Port Townsend is an old Victorian town at the northeast corner of the Olympic Peninsula - the main street down by the water, the next major street 100' up on the bluff. 
At the Ft. Worden Beach
 Joan and I have a very good friend in Port Townsend who has been caring for her now-deceased mother and will soon move to New Orleans.  She joined us for a picnic at Ft. Worden beach.  There have been many coast artillery forts along the Pacific coast - that was Ft. Worden's role before it was retired as a State Park and the quarters converted into a B and B that makes for a great venue for family reunions.  The beach faces out on Puget Sound, a favorite for picnics and walks - water is "wake up in a hurry" cold.
Sailing Past the Fog

We took the ferry across to Keystone on Whidbey Island, landing by a campground in sunshine, protected by the Fort Casey (another retired Coast Artillery fort) headlands.  Up on the headlands the 100+ runners in a training program emerged from and disappeared into the fog.  We went up the western coast, opposite the mouth of the Straits of Juan de Fuca and found Fort Ebey equally fogbound.  So we turned to Coupeville, on the eastern, sunny side of the island, watching a regatta sailing in Penn Cove.  We meandered southeast alongside Saratoga Passage through Langley toward the ferry at Clinton.  When things got tacky on The Sea Ranch Board, I used to say it was time to move to Whidbey - the west side is more like Sea Ranch, but Langley's sun and wind protection are very appealing.
Approaching Mukilteo

The ferry from Clinton to Mukilteo, on the mainland, is a short ride - 20 minutes.  The drive from the Mukilteo ferry terminal to I-5 took us past the Boeing plant where 747s, 767s, 777s, and now 787s, are assembled.  It used to be the largest manufacturing plant in the world, probably still is.  Worth a tour, but we were there too late.
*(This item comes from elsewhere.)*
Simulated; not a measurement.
{"formula": "Am9O16", "space_group": "P-1", "property": "magnetic ground state among collinear orders", "method": {"name": "r²SCAN", "program": "dft", "known_error": "On compounds of Ce, Yb and the actinides in our tests, it told rightly whether a magnet has a net moment or is an antiferromagnet in 29 of 41, and gave moments to 30 of 43 that have no magnetic order."}, "notes": ["The moments are spins alone, and a site's is that within a sphere whose radius is about 0.4 of its atom's shortest bond.", "A label such as Am1 counts that element's sites, in the structure's order.", "The values with spin–orbit coupling rest on a further run, with no atom moved and the spins started along c. All the others leave it out.", "The polarisation is averaged over about 0.1 eV.", "Nearly all the compounds of Am from which the hull is built are copies of like elements' compounds, so a missing competing phase is likelier than usual.", "A partly filled 5f shell has several states in r²SCAN, and a calculation can end in one that is up to 0.1 eV per atom above the lowest, with another gap and another ranking of the magnetic orders. In our tests against measurement, r²SCAN bound trivalent americium too weakly, by about 0.8 eV for each Am atom, and tetravalent by 0.4. So it can make americium divalent where it really isn't.", "The moments on americium are the spins alone, without the orbital moment, which opposes the spin and is usually as large or larger. The real moments on americium, and their order, may be quite different, or they may vanish.", "r²SCAN can give a metal moments that are too large, or that the real one lacks, and can choose the wrong order."], "caution": "Some of these results are doubtful; see the notes after them.", "values": {"magnetic_order": "ferromagnetic", "kind_of_order_is_decided_in_this_method": true, "net_moment_μB_per_formula_unit": 49.0, "magnetisation_T": 1.58, "site_moments_μB": {"Am1": 4.75, "Am2": 4.93, "Am3": 4.91, "Am4": 5.24, "Am5": 5.08, "O1": -0.09, "O2": -0.11, "O3": -0.1, "O4": -0.11, "O5": -0.11, "O6": -0.14, "O7": -0.13, "O8": -0.12}, "spin_polarisation_at_fermi_level_percent": 100, "whole_band_gap_of_the_insulating_spin_eV": 4.25, "with_spin_orbit": {"sizes_of_spin_moments_μB": {"Am": {"from": 4.55, "to": 5.03}}, "net_spin_moment_μB_per_formula_unit": 47.55}, "without_it_on_the_same_k_points": {"sizes_of_spin_moments_μB": {"Am": {"from": 4.75, "to": 5.24}}, "net_spin_moment_μB_per_formula_unit": 49.0}, "list_of_orders": [{"order": "parallel spins", "energy_meV_per_magnetic_atom": 0}, {"order": "spins opposed in none of the Am2–Am5 pairs at 3.66 Å, none of the Am3–Am5 pairs at 3.68 Å, all of the Am1–Am2 pairs at 3.70 Å, none of the Am2–Am3 pairs at 3.70 Å, none of the Am2–Am5 pairs at 3.73 Å and none of the Am2–Am3 pairs at 4.14 Å", "energy_meV_per_magnetic_atom": 23}, {"order": "spins opposed in none of the Am2–Am5 pairs at 3.66 Å, all of the Am3–Am5 pairs at 3.68 Å, none of the Am1–Am2 pairs at 3.70 Å, none of the Am2–Am3 pairs at 3.70 Å, none of the Am2–Am5 pairs at 3.73 Å and none of the Am2–Am3 pairs at 4.14 Å", "energy_meV_per_magnetic_atom": 29}, {"order": "spins opposed in all of the Am2–Am5 pairs at 3.66 Å, none of the Am3–Am5 pairs at 3.68 Å, all of the Am1–Am2 pairs at 3.70 Å, all of the Am2–Am3 pairs at 3.70 Å, none of the Am2–Am5 pairs at 3.73 Å and none of the Am2–Am3 pairs at 4.14 Å", "energy_meV_per_magnetic_atom": 41}]}, "structure": {"cell": {"a": 6.663, "b": 6.662, "c": 8.606, "alpha": 75.25, "beta": 82.18, "gamma": 80.3}, "sites": [["Am", "1a", 0, 0, 0], ["Am", "2i", 0.1094, 0.5264, 0.7707], ["Am", "2i", 0.2277, 0.1235, 0.5323], ["Am", "2i", 0.3378, 0.6783, 0.3326], ["Am", "2i", 0.415, 0.2375, 0.1004], ["O", "2i", 0.021, 0.2024, 0.7403], ["O", "2i", 0.0666, 0.2906, 0.0415], ["O", "2i", 0.1331, 0.8104, 0.5507], ["O", "2i", 0.2098, 0.3917, 0.2925], ["O", "2i", 0.3255, 0.9064, 0.0574], ["O", "2i", 0.3361, 0.4067, 0.5724], ["O", "2i", 0.4158, 0.4902, 0.8599], ["O", "2i", 0.4622, 1.003, 0.3387]], "relaxed_in": "r²SCAN", "starting_structure": "a guess, made by putting other elements into another crystal's structure, with its cell estimated from like compounds, by learned potentials and a fit to DFT's volumes"}, "ground_state": {"method": "r²SCAN", "program": "dft", "energy_above_hull_meV_per_atom": 0}, "notes_on_the_results": {"notes": ["By their coarse meshes of k-points, the list's energies can be several meV off.", "This is the lowest state found from 46 collinear starts. The list's distances and energies, per Am, are from rougher runs with fewer k-points, on the structure relaxed from parallel spins. With the two compared states relaxed and with the full k-points, the best other state lies 19.6 meV per Am higher. The list leaves out further states, from +30 up.", "It is a half-metal, with its gap in the minority spin. r²SCAN puts the filled 5f levels of americium too high and the empty ones too low, which can close a gap, and then makes its magnetic order and spin polarisation unreliable. Such salts are usually insulators, so the real crystal may well have a gap.", "Spin–orbit coupling takes the ground state's density of states at the Fermi level from 0.48 to 0.57 per eV per atom."]}}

We finished the day, and Harriett's tour at one of Seattle's iconic restaurants, Ivar's Salmon House, looking down Lake Union at the Space Needle.

All in all, a very successful 10 days, notable for many comfortable joys, much humor, and a general sense of an experience well worth building upon.  For Joan and me, there was the extra wonder of having seen all the major peaks in the Cascades from Mt. Shasta to Mt. Baker on one trip.